Under current legislation, the UK government is required to spend 0.7% of gross national income (GNI) on overseas development assistance (ODA), better known as foreign aid.

The provisional figure for 2016 is £13.3bn, according to the Department for International Development.

In its manifesto, UKIP, external proposes a cut in the spending on overseas aid to 0.2% of GNI, which would cut last year's figure to £3.8bn, a saving of around £9.5bn.

However, UKIP plans to phase in those cuts, so in its manifesto it says the saving in the current financial year would be £6bn and that would increase to £11.7bn by 2021/22.

It also promised that the amount of overseas aid would not fall below £4bn a year and any projects that are under way would be completed.

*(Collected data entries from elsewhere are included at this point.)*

Values from experiment

Sn (I41/amd, film, 1 K): Relative shift with hydrostatic pressure, d ln(ω)/dP, of the highest singularity, at 17.4 meV, in the phonon spectrum of β-Sn, between 0 and about 10 kbar at 1 K (positive means stiffening on compression; uncertainty about 20%) by measurement -> value 4 1e-6 1/bar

Reported measurements

| compound | refractive index, measured |
|---|---|
| TiO2 (at 355 nm) | 4.023 |
| Ca2Al4Si8O24(H2O)13 (R-3m, at 589 nm, chabazite, in the basal plane) | 1.484 |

According to its manifesto, the saving would allow UKIP to spend an extra £9bn on the NHS and £2bn on social care by 2021/22.

UKIP's figures do not seem unreasonable, although the size of future savings would depend directly on how the economy performs over the next few years.

Ms Evans also said that if UK was to spend 0.2% of its national income on overseas aid, then that would be the same as the US in percentage terms.

As the chart above shows that claim is correct, although the US economy is so large that it still dominates overseas aid in cash terms.

Ms Evans also claimed that the UK would still spend more, in cash terms, than Spain and Italy combined.

In the last year for which we have figures, 2016, Spain contributed in overseas aid £3.1bn ($4.1bn) and Italy £3.7bn ($4.8bn), according to the OECD.

So combined, in 2016, those two nations spent £6.8bn, which is substantially more than UKIP's guarantee of spending a minimum of £4bn.

However we don't know now what Spain and Italy will spend in 2017.